U.N. names experts to probe Israeli settlements
GENEVA (Reuters) - The United Nations named French judge Christine Chanet on Friday as the leader of a team of three experts who will investigate whether Israeli settlements in the Palestinian territories violate human rights law.
The other team members are Pakistani lawyer Asma Jahangir and Botswana judge Unity Dow. Jahangir has been the subject of human rights cases in the past, having been put under house arrest in 1983 and warned of a plot to assassinate her last month.
The U.N. Human Rights Council (UNHRC) launched the probe in March under an initiative brought to the 47-member forum by the Palestinian Authority. Israel's ally the United States was the only member to vote against it.
The council said Israel's planned construction of new housing units in the West Bank and East Jerusalem undermined the peace process and posed a threat to the two-state solution and the creation of an independent Palestinian state.
Israel on Friday condemned the investigation. "The establishment of this mission is another blatant expression of the singling out of Israel in the UNHRC," a Foreign Ministry statement said.

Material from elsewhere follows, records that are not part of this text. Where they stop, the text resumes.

Relaxed surfaces of AgI (Fm-3m)

Miller indices refer to the conventional cell with roughly a = 6.1 Å. A slab's termination, or an adsorbate's site, needn't be the most stable one. Unless it was free, the lattice is the bulk crystal's, which may come from another functional.

A (331) slab (22 Ag and 22 I atoms), relaxed in r2SCAN+rVV10 with the first 18 atoms held:
44
Lattice="8.5831 0 0 2.1458 9.3533 0 0 0 29.7161" pbc="T T F"
Ag 4.292 0.985 12.073
Ag 8.583 0.985 12.073
I 2.146 7.384 12.769
I 6.437 7.384 12.769
Ag 2.146 4.43 13.466
Ag 6.437 4.43 13.466
I 2.146 1.477 14.162
I 6.437 1.477 14.162
Ag 4.292 7.876 14.858
Ag 8.583 7.876 14.858
I 4.292 4.923 15.554
I 8.583 4.923 15.554
Ag 4.292 1.969 16.25
Ag 8.583 1.969 16.25
I 2.146 8.369 16.947
I 6.437 8.369 16.947
Ag 2.146 5.415 17.643
Ag 6.437 5.415 17.643
I 5.172 2.939 6.988
I 6.164 7.064 7.479
I 1.855 6.147 7.936
Ag 4.36 0.499 8.059
Ag 4.277 5.014 8.816
Ag 7.898 5.852 9.295
Ag 6.51 3.224 9.425
I 2.12 0.732 9.899
Ag 2.505 7.84 9.99
I 6.472 0.324 10.081
Ag 5.419 7.316 10.188
I 8.492 4.012 11.292
I 4.255 3.973 11.439
I 6.474 2.427 18.278
I 2.237 2.388 18.424
Ag 7.456 8.437 19.528
I 4.257 6.076 19.635
Ag 10.37 7.913 19.726
I 8.609 5.668 19.817
Ag 4.219 3.176 20.291
Ag 2.831 0.547 20.421
Ag 6.452 1.385 20.9
Ag 6.369 5.901 21.657
I 0.291 0.253 21.78
I 6.711 8.689 22.237
I 5.557 3.461 22.728

A (331) slab (11 Ag and 11 I atoms), relaxed in r2SCAN+rVV10 with the first 8 atoms held:
22
Lattice="4.2916 0 0 2.1458 9.3533 0 0 0 29.0199" pbc="T T F"
Ag 4.292 0.985 12.073
I 2.146 7.384 12.769
Ag 2.146 4.43 13.466
I 2.146 1.477 14.162
Ag 4.292 7.876 14.858
I 4.292 4.923 15.554
Ag 4.292 1.969 16.25
I 2.146 8.369 16.947
I 4.292 2.459 7.038
I 2.146 6.471 7.749
Ag 2.146 9.214 8.202
Ag 4.292 4.938 8.763
Ag 2.146 2.988 8.945
I 2.146 0.345 10.153
I 4.292 3.901 11.424
Ag 2.146 5.397 17.41
I 2.146 2.565 18.277
Ag 4.292 9.138 19.258
Ag 2.146 7.222 19.571
Ag 4.292 2.823 20.237
I 4.292 5.617 20.52
I 4.292 0.235 21.321

A (221) slab (30 Ag and 30 I atoms), relaxed in r2SCAN+rVV10 with the first 24 atoms held:
60
Lattice="8.5831 0 0 0 12.8747 0 0 0 29.573" pbc="T T F"
Ag 2.146 5.007 12.258
Ag 6.437 5.007 12.258
I 0 11.444 12.258
I 4.292 11.444 12.258
I 2.146 2.146 13.269
I 6.437 2.146 13.269
Ag 0 8.583 13.269
Ag 4.292 8.583 13.269
I 0 5.722 14.281
I 4.292 5.722 14.281
Ag 2.146 12.159 14.281
Ag 6.437 12.159 14.281
Ag 0 2.861 15.292
Ag 4.292 2.861 15.292
I 2.146 9.298 15.292
I 6.437 9.298 15.292
I 0 0 16.304
I 4.292 0 16.304
Ag 2.146 6.437 16.304
Ag 6.437 6.437 16.304
I 2.146 3.576 17.315
I 6.437 3.576 17.315
Ag 0 10.014 17.315
Ag 4.292 10.014 17.315
I 1.656 5.882 6.77
I 3.759 9.801 7.851
I 8.014 9.748 7.955
Ag 2.066 3.616 8.342
I 5.926 0.864 8.407
I 1.641 0.873 8.724
Ag 3.284 7.126 8.727
Ag 0.356 7.233 8.987
Ag 7.852 12.135 9.611
Ag 3.838 12.223 9.608
Ag 1.61 10.341 9.767
Ag 5.767 10.125 9.856
I 4.163 4.625 10.058
I 8.501 4.465 10.221
Ag 6.209 2.641 10.49
Ag 0.223 1.52 11.214
I 6.456 7.832 11.347
I 2.113 7.917 11.332
I 4.265 7.107 18.226
I 0.034 7.189 18.253
Ag 2.356 0.632 18.355
Ag 8.33 12.376 19.081
I 2.065 10.575 19.324
I 6.302 10.384 19.54
Ag 7.905 4.894 19.734
Ag 3.727 4.692 19.792
Ag 5.956 2.804 19.965
Ag 1.411 2.884 19.964
Ag 2.425 7.774 20.538
I 3.774 1.263 20.854
Ag 5.354 7.893 20.857
I 8.053 1.288 21.155
Ag 4.196 11.393 21.239
I 1.568 5.253 21.637
I 5.879 5.221 21.715
I 3.706 9.125 22.787

A (311) slab (18 Ag and 18 I atoms), relaxed in r2SCAN+rVV10 with the first 18 atoms held:
36
Lattice="7.4332 0 0 2.4777 8.2177 0 0 0 30.8694" pbc="T T F"
I 3.717 3.362 11.775
I 4.955 7.471 11.775
Ag 4.955 0.747 12.69
Ag 6.194 4.856 12.69
I 7.433 2.241 13.605
I 8.672 6.35 13.605
Ag 2.478 3.735 14.52
Ag 3.717 7.844 14.52
I 3.717 1.121 15.435
I 4.955 5.229 15.435
Ag 6.194 2.615 16.35
Ag 7.433 6.724 16.35
I 0 0 17.265
I 1.239 4.109 17.265
Ag 2.478 1.494 18.18
Ag 3.717 5.603 18.18
I 4.955 2.988 19.095
I 6.194 7.097 19.095
I 2.682 1.197 7.48
I 3.927 5.241 7.512
Ag 3.62 7.566 9.002
Ag 5.189 3.256 9.076
Ag 6.465 7.544 9.148
Ag 2.349 3.399 9.171
I 7.483 4.927 9.77
I 6.328 0.782 9.896
Ag 2.509 5.928 10.995
Ag 7.402 4.531 19.874
I 1.105 1.459 20.973
I 2.428 5.532 21.099
Ag 3.446 2.915 21.722
Ag 7.562 7.06 21.698
Ag 4.722 7.203 21.793
Ag 6.291 2.893 21.867
I 4.752 1.045 23.389
I 5.984 5.218 23.357

A (211) slab (26 Ag and 26 I atoms), relaxed in r2SCAN+rVV10 with the first 24 atoms held:
52
Lattice="8.5831 0 0 0 10.5122 0 0 0 30.5053" pbc="T T F"
I 0 1.752 12.155
I 4.292 1.752 12.155
Ag 0 7.008 12.155
Ag 4.292 7.008 12.155
Ag 2.146 3.504 13.394
Ag 6.437 3.504 13.394
I 2.146 8.76 13.394
I 6.437 8.76 13.394
Ag 0 0 14.633
Ag 4.292 0 14.633
I 0 5.256 14.633
I 4.292 5.256 14.633
I 2.146 1.752 15.872
I 6.437 1.752 15.872
Ag 2.146 7.008 15.872
Ag 6.437 7.008 15.872
Ag 0 3.504 17.111
Ag 4.292 3.504 17.111
I 0 8.76 17.111
I 4.292 8.76 17.111
Ag 2.146 0 18.35
Ag 6.437 0 18.35
I 2.146 5.256 18.35
I 6.437 5.256 18.35
I 8.462 6.07 6.767
I 2.888 2.292 7.946
I 7.089 2.109 7.96
Ag 0.704 4.057 8.577
Ag 1.764 6.967 8.611
Ag 6.619 7.063 8.597
I 4.165 8.489 8.735
Ag 0.902 1.233 9.517
Ag 4.974 3.132 9.585
I 8.468 8.998 9.849
Ag 6.429 0.615 10.322
I 6.28 5.297 10.898
I 2.042 5.272 10.971
Ag 4.014 9.638 11.218
Ag 2.424 7.882 19.287
I 4.395 1.736 19.534
I 0.157 1.711 19.607
Ag 0.008 6.393 20.184
I 6.552 8.522 20.656
Ag 1.463 3.876 20.921
Ag 5.535 5.775 20.988
I 2.272 9.031 21.77
Ag 4.673 0.041 21.895
Ag 5.734 2.951 21.929
Ag 8.402 10.458 21.908
I 7.931 4.9 22.545
I 3.549 4.716 22.559
I 6.558 0.938 23.738

A (221) slab (30 Ag and 30 I atoms), relaxed in r2SCAN+rVV10 with the first 28 atoms held:
60
Lattice="8.5831 0 0 4.2916 12.8747 0 0 0 30.5845" pbc="T T F"
I 4.292 1.431 12.258
I 8.583 1.431 12.258
Ag 6.437 7.868 12.258
Ag 10.729 7.868 12.258
Ag 4.292 4.292 13.269
Ag 8.583 4.292 13.269
I 6.437 10.729 13.269
I 10.729 10.729 13.269
Ag 2.146 0.715 14.281
Ag 6.437 0.715 14.281
I 4.292 7.153 14.281
I 8.583 7.153 14.281
I 2.146 3.576 15.292
I 6.437 3.576 15.292
Ag 4.292 10.014 15.292
Ag 8.583 10.014 15.292
I 0 0 16.304
I 4.292 0 16.304
Ag 2.146 6.437 16.304
Ag 6.437 6.437 16.304
Ag 4.292 2.861 17.315
Ag 8.583 2.861 17.315
I 6.437 9.298 17.315
I 10.729 9.298 17.315
I 4.292 5.722 18.327
I 8.583 5.722 18.327
Ag 6.437 12.159 18.327
Ag 10.729 12.159 18.327
I 2.788 6.988 6.87
I 8.328 3.41 7.587
Ag 10.951 9.368 8.313
I 10.604 12.12 8.425
Ag 9.532 5.748 8.622
I 6.67 12.628 8.701
Ag 8.421 0.932 9.121
Ag 3.96 6.319 9.315
I 8.738 8.317 10.063
Ag 2.225 2.036 10.335
Ag 8.185 3.543 10.36
I 4.381 8.952 10.38
Ag 6.94 10.522 10.484
I 6.057 5.203 11.043
Ag 9.531 11.866 10.967
I 2.156 4.891 11.219
I 6.427 2.262 19.365
I 2.526 1.949 19.542
Ag 3.344 8.161 19.618
Ag 5.934 9.505 20.1
Ag 8.981 3.61 20.224
Ag 6.358 5.117 20.249
I 8.494 11.076 20.204
I 4.137 11.711 20.522
Ag 4.624 0.833 21.269
Ag 8.745 6.221 21.463
I 6.205 7.399 21.883
Ag 7.635 1.404 21.963
I 10.854 7.907 22.159
Ag 10.507 10.659 22.271
I 8.838 3.743 22.997
I 5.795 0.165 23.714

"This fact-finding mission will find no co-operation in Israel, and its members will not be allowed to enter Israel and the Territories."

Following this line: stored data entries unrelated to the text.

Relaxed structures: P6/mmm YGa2(11-20) on I4/mmm Ba2SnO4(001)

3 cells of YGa2(11-20) on 5 of Ba2SnO4(001), with [0001] along [010]; the film is strained by +0.8% and −4.2% in the plane and +1.3% along its normal. The learned potential PET-MAD placed the film on the substrate, for up to three pairs of terminations. DFT then relaxed up to 6 Å on each side of the interface, with the rest of the substrate held and the rest of the film rigid, and the same atoms of each slab alone.

The interface (30 Ba, 36 Ga, 60 O, 15 Sn and 18 Y atoms), relaxed in r2SCAN+rVV10:
159
Lattice="4.1438 0 0 0 20.719 0 0 0 44.8" pbc="T T F"
O 4.139 0.004 6.66
O 4.139 4.147 6.66
O 4.139 8.291 6.66
O 4.139 12.435 6.66
O 4.139 16.579 6.66
Ba 2.072 2.072 6.757
Ba 2.072 6.216 6.757
Ba 2.072 10.36 6.757
Ba 2.072 14.504 6.757
Ba 2.072 18.647 6.757
O 2.069 0.001 8.702
Sn 4.14 0.001 8.699
O 4.142 2.074 8.702
O 2.069 4.144 8.702
Sn 4.14 4.145 8.699
O 4.142 6.217 8.702
O 2.069 8.288 8.702
Sn 4.14 8.289 8.699
O 4.142 10.361 8.702
O 2.069 12.432 8.702
Sn 4.14 12.432 8.699
O 4.142 14.505 8.702
O 2.069 16.576 8.702
Sn 4.14 16.576 8.699
O 4.142 18.649 8.702
Ba 2.067 2.071 10.644
Ba 2.067 6.215 10.644
Ba 2.067 10.359 10.644
Ba 2.067 14.503 10.644
Ba 2.067 18.647 10.644
O 4.143 0.005 10.768
O 4.143 4.149 10.768
O 4.143 8.293 10.768
O 4.143 12.436 10.768
O 4.143 16.58 10.768
O 2.072 2.072 13.265
O 2.072 6.216 13.265
O 2.072 10.36 13.265
O 2.072 14.503 13.265
O 2.072 18.647 13.265
Ba 0 0 13.389
Ba 0 4.144 13.389
Ba 0 8.288 13.389
Ba 0 12.431 13.389
Ba 0 16.575 13.389
O 2.072 0 15.335
O 0 2.072 15.335
Sn 2.072 2.072 15.335
O 2.072 4.144 15.335
O 0 6.216 15.335
Sn 2.072 6.216 15.335
O 2.072 8.288 15.335
O 0 10.36 15.335
Sn 2.072 10.36 15.335
O 2.072 12.431 15.335
O 0 14.503 15.335
Sn 2.072 14.503 15.335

The council's president, Uruguay's ambassador Laura Dupuy Lasserre, announced the names of the investigators after holding consultations among member states, diplomats said.
As the team will not be allowed access to Israeli settlements, they are likely to have to gather information from second-hand sources, including media.

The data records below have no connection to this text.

Relaxed structures: AgNCO

The amount of Co in AgNCO was varied, by putting it in place of one Ag atom in cells of 48 and 24 atoms. In each cell the atoms and the lattice relaxed.

Co substituting for Ag in AgNCO (R-3), 8.33% Co, spin-polarized, relaxed in HSE06:
48
Lattice="-0.2094 -8.9975 -3.7002 8.2882 4.7595 -3.8935 8.0369 -4.3729 3.8321" pbc="T T T"
N 7.214 -1.121 -5.18
N 5.361 -6.91 -5.061
N 11.552 -4.854 -5.15
N 10.666 -1.692 -4.484
N 4.578 -3.572 -4.389
N 8.964 -7.461 -4.322
O 7.038 -0.623 -4.085
O 4.966 -7.295 -3.962
Ag 14.149 -6.735 -3.951
O 11.992 -5.041 -4.027
Co 3.086 -8.259 -3.91
Ag 7.422 2.039 -3.882
C 10.341 -2.016 -3.411
C 5.059 -3.654 -3.328
C 8.845 -7.072 -3.226
C 15.418 -5.977 -2.4
C 5.939 2.457 -2.402
C 2.851 -9.42 -2.337
O 6.76 -9.638 -1.95
Ag 10.992 -3.492 -1.956
O 13.418 -2.629 -2.044
Ag 6.147 -2.41 -1.977
Ag 8.924 -1.504 -1.885
O 4.009 -0.574 -1.945
Ag 5.142 -5.122 -1.751
O 9.302 1.125 -1.759
O 12.108 -7.857 -1.66
Ag 7.303 -7.027 -1.74
Ag 10.097 -6.196 -1.71
O 2.715 -6.114 -1.713
C 13.207 1.04 -1.588
C 10.26 -11.39 -1.382
C 0.721 -2.734 -1.42
C 7.299 -1.443 -0.471
C 5.79 -6.589 -0.3
C 11.115 -4.894 -0.316
Ag 1.84 -1.604 0.013
Ag 13.278 -0.426 -0.007
O 3.969 -3.548 0.126
Ag 8.776 -11.238 0.211
O 9.161 -7.961 0.225
O 10.817 -1.283 0.221
N 7.135 -1.052 0.619
N 5.465 -6.981 0.75
N 11.56 -4.91 0.762
N 4.452 -3.635 1.238
N 8.957 -7.528 1.339
N 10.622 -1.84 1.298

Co substituting for Ag in AgNCO (R-3), 8.33% Co, spin-polarized, relaxed in PBEsol:
48
Lattice="-0.2135 -8.681 -3.6294 8.1123 4.6309 -3.8926 7.7931 -4.2022 3.74" pbc="T T T"
N 7.097 -1.081 -5.154
N 11.299 -4.626 -5.109
N 5.236 -6.669 -4.995
N 10.419 -1.537 -4.477
N 4.443 -3.424 -4.373
N 8.698 -7.155 -4.32
O 6.893 -0.561 -4.066
Ag 13.881 -6.491 -4.027
O 11.751 -4.81 -3.986
Co 3.079 -8.043 -3.903
O 4.842 -7.085 -3.896
Ag 7.226 2.04 -3.903
Ag 0.775 -6.877 -3.515
C 10.118 -1.902 -3.391
C 4.952 -3.478 -3.304
C 8.533 -6.775 -3.209
C 15.088 -5.796 -2.465
C 5.803 2.406 -2.421
C 2.784 -9.061 -2.323
O 13.084 -2.595 -2.055
Ag 10.702 -3.405 -2.015
Ag 6.127 -2.314 -2.035
O 6.468 -9.247 -1.904
O 4.001 -0.519 -1.895
Ag 7.019 -6.681 -1.773
Ag 8.775 -1.441 -1.843
O 9.089 1.122 -1.828
O 11.698 -7.566 -1.729
Ag 9.718 -5.95 -1.675
O 2.613 -5.789 -1.706
Ag 4.976 -4.831 -1.691
C 12.851 1.06 -1.654
C 10.021 -11.003 -1.379
C 0.661 -2.586 -1.409
C 7.164 -1.356 -0.497
C 10.806 -4.711 -0.361
C 5.575 -6.314 -0.309
Ag 12.928 -0.324 -0.061
Ag 1.651 -1.397 0.011
O 3.713 -3.444 0.067
O 8.968 -7.664 0.152
O 10.522 -1.091 0.181
N 6.925 -0.972 0.599
N 5.277 -6.764 0.745
N 11.274 -4.706 0.726
N 4.23 -3.504 1.169
N 10.354 -1.709 1.241
N 8.708 -7.227 1.258

Co substituting for Ag in AgNCO (R-3), 8.33% Co, spin-polarized, relaxed in r2SCAN:
48
Lattice="-0.2141 -8.6434 -3.6573 8.0639 4.5884 -3.8645 7.7696 -4.1742 3.7482" pbc="T T T"
N 11.205 -4.638 -5.036
N 6.944 -1.044 -5.046
N 5.272 -6.616 -4.934
N 4.424 -3.438 -4.451
N 10.354 -1.582 -4.538
N 8.718 -7.126 -4.389
Ag 13.698 -6.421 -3.969
O 11.648 -4.841 -3.904
O 6.756 -0.555 -3.932
Ag 7.261 1.955 -3.861
Co 3.004 -7.879 -3.815
O 4.872 -6.986 -3.816
C 10.035 -1.889 -3.451
C 4.907 -3.502 -3.382
C 8.553 -6.751 -3.288
C 14.894 -5.684 -2.362
C 2.74 -9.017 -2.263
C 5.836 2.38 -2.337
O 13.035 -2.573 -1.969
Ag 5.973 -2.29 -1.996
O 6.472 -9.211 -1.859
Ag 10.662 -3.315 -1.943
Ag 8.655 -1.4 -1.891
O 9.109 1.108 -1.876
O 11.676 -7.536 -1.814
Ag 7.061 -6.73 -1.764
O 2.625 -5.846 -1.814
Ag 4.97 -4.896 -1.756
O 3.965 -0.535 -1.82
Ag 9.752 -5.923 -1.713
C 12.794 1.025 -1.699
C 0.724 -2.685 -1.486
C 9.945 -10.869 -1.405
C 7.076 -1.358 -0.439
C 5.598 -6.325 -0.271
C 10.764 -4.681 -0.279
Ag 12.897 -0.388 -0.086
O 3.736 -3.383 -0.014
Ag 1.779 -1.52 -0.026
O 8.907 -7.777 0.081
O 10.488 -1.148 0.112
Ag 8.448 -10.74 0.183
N 6.881 -0.979 0.657
N 5.292 -6.737 0.784
N 11.227 -4.684 0.799
N 4.241 -3.473 1.1
N 8.698 -7.315 1.197
N 10.296 -1.685 1.214

Co substituting for Ag in AgNCO (R-3), 16.7% Co, spin-polarized, relaxed in HSE06:
24
Lattice="-0.0695 -0.089 5.6516 8.3834 4.7347 1.7082 -8.0524 4.0772 1.9136" pbc="T T T"
C -0.618 2.569 1.381
Ag 5.282 3.895 1.838
O 2.836 3.027 2.033
N -0.804 3.023 2.443
N 2.633 2.498 3.125
C -4.974 3.763 3.314
O -0.995 3.493 3.547
O 4.249 5.451 3.732
Ag -0.538 6.143 3.746
Ag 2.168 7.308 3.662
C 2.463 1.966 4.152
N -4.607 3.613 4.415
N 4.757 5.352 4.831
C -2.088 6.468 5.177
Ag -1.893 1.665 5.48
O -4.196 3.441 5.561
O 1.277 5.343 5.677
Ag 1.009 2.113 5.768
C 5.247 5.257 5.887
N -2.456 6.053 6.199
N 1.085 5.744 6.805
Co -4.751 4.734 7.331
O -2.848 5.621 7.284
C 0.901 6.136 7.892

Co substituting for Ag in AgNCO (R-3), 16.7% Co, spin-polarized, relaxed in PBEsol:
24
Lattice="-0.1166 -0.1036 5.5767 8.2186 4.5846 1.5999 -7.8578 3.8297 1.9432" pbc="T T T"
C -0.522 2.354 1.346
Ag 5.118 3.785 1.767
O 2.74 3.006 2.003
N -0.733 2.831 2.412
N 2.581 2.442 3.092
C -4.818 3.577 3.288
O -0.944 3.32 3.511
O 4.05 5.227 3.575
Ag 1.979 7.184 3.606
Ag -0.557 5.918 3.657
C 2.449 1.865 4.121
N -4.491 3.406 4.422
N 4.583 5.138 4.666
C -2.063 6.136 5.084
Ag -1.771 1.462 5.365
O 1.272 5.223 5.518
O -4.091 3.201 5.577
Ag 1.016 1.761 5.734
C 5.101 5.046 5.729
N -2.408 5.689 6.12
N 1.023 5.591 6.651
Co -4.581 4.38 7.231
O -2.787 5.228 7.209
C 0.786 5.959 7.754

Co substituting for Ag in AgNCO (R-3), 16.7% Co, spin-polarized, relaxed in r2SCAN:
24
Lattice="-0.1155 -0.0866 5.5959 8.1793 4.5921 1.6203 -7.795 3.7932 1.9607" pbc="T T T"
C -0.619 2.425 1.423
Ag 5.138 3.752 1.743
O 2.759 2.959 1.923
N -0.804 2.856 2.502
N 2.562 2.463 3.044
C -4.797 3.556 3.364
O 4.04 5.236 3.534
O -0.99 3.315 3.626
Ag 2.091 7.069 3.58
Ag -0.453 5.826 3.711
C 2.402 1.953 4.092
N -4.449 3.387 4.479
N 4.569 5.14 4.635
C -1.961 6.118 5.182
Ag -1.877 1.556 5.415
O 1.298 4.97 5.543
O -4.038 3.193 5.635
Ag 0.926 2.029 5.702
C 5.075 5.046 5.692
N -2.307 5.709 6.223
N 1.077 5.411 6.663
Co -4.579 4.487 7.342
O -2.697 5.291 7.329
C 0.863 5.838 7.739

Even if the investigators conclude settlements violate human rights law, U.S. opposition is likely to stymie any attempt to impose any punishment on Israel.
About 500,000 Israelis and 2.5 million Palestinians live in the West Bank and East Jerusalem, areas Israel captured in a 1967 war. Palestinians seek the territory for an independent state along with the Gaza Strip.
Palestinians say settlements, considered illegal by the International Court of Justice, the highest U.N. legal body for disputes, would deny them a viable state.
Israel cites historical and biblical links to the West Bank and says the status of settlements should be decided in peace negotiations.
On Monday Richard Falk, the U.N. special rapporteur on human rights in the Palestinian Territories, told a news conference that the acceleration of settlement building had "closed the book" on the feasibility of a two-state solution.
"The Palestinian position gets weaker and weaker through time and the Israelis get more and more of a fait accompli through their unlawful activities," he said.
"Is it just a delaying tactic that allows the Israelis to expand the settlements, expand the settled population, demolish more and more Palestinian homes and structures and engage in a program that has assumed such proportions that the language of ethnic cleansing is the only way to describe the demographic changes in East Jerusalem?"